**AIM OF THE TASK**
List every string that stands in double quotation marks in the code of the text on retention configuration, in order of appearance.

**EXCERPT PROVIDED**
──────────────────────────────

Retention Configuration

Store Retention

// Materialized store with retention
Materialized.<String, Long, WindowStore<Bytes, byte[]>>as("windowed-store")
    .withRetention(Duration.ofHours(24));  // Keep windows for 24 hours

// Retention must be >= window size + grace period
// retention >= size + grace

Changelog Retention

// Configure changelog topic retention
props.put(StreamsConfig.topicPrefix("windowstore.changelog") + "retention.ms",
    String.valueOf(Duration.ofHours(24).toMillis()));

Querying Windowed Stores

Point Query

ReadOnlyWindowStore<String, Long> store = streams.store(
    StoreQueryParameters.fromNameAndType(
        "windowed-counts",
        QueryableStoreTypes.windowStore()
    )

──────────────────────────────

**ENTRIES PROVIDED**
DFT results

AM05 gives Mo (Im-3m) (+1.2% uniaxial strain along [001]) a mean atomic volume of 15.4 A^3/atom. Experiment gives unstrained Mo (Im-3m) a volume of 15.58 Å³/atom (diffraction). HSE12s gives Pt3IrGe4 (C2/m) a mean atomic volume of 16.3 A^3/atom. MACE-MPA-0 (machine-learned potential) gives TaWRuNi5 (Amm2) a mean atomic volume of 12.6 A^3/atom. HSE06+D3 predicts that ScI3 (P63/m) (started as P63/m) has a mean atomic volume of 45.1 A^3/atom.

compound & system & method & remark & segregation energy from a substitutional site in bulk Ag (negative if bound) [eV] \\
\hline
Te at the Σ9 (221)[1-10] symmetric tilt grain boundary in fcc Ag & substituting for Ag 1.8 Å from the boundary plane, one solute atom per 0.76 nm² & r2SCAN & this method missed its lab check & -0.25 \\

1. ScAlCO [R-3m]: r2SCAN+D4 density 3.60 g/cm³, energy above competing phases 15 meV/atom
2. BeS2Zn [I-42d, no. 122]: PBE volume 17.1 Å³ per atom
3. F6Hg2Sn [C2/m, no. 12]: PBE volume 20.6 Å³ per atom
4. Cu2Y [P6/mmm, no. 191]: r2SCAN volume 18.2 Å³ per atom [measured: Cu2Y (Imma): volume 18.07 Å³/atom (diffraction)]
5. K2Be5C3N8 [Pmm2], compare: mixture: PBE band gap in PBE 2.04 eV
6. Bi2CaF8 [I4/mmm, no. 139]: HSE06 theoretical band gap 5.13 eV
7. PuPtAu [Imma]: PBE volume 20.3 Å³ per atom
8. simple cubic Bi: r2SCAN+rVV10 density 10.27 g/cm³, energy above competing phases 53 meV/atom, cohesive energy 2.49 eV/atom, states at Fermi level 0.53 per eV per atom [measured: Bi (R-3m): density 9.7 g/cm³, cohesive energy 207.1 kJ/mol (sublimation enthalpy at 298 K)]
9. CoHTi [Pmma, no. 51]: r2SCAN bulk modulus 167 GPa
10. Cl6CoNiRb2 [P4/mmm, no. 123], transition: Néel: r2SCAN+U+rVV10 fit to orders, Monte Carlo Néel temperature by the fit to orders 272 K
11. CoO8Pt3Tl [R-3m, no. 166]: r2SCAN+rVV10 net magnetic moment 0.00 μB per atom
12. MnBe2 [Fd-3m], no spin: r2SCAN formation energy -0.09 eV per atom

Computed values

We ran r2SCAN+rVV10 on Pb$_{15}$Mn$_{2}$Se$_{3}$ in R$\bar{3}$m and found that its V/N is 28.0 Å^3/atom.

──────────────────────────────

**EXERCISE OUTPUT**
- "windowed-store"
- "windowstore.changelog"
- "retention.ms"
- "windowed-counts"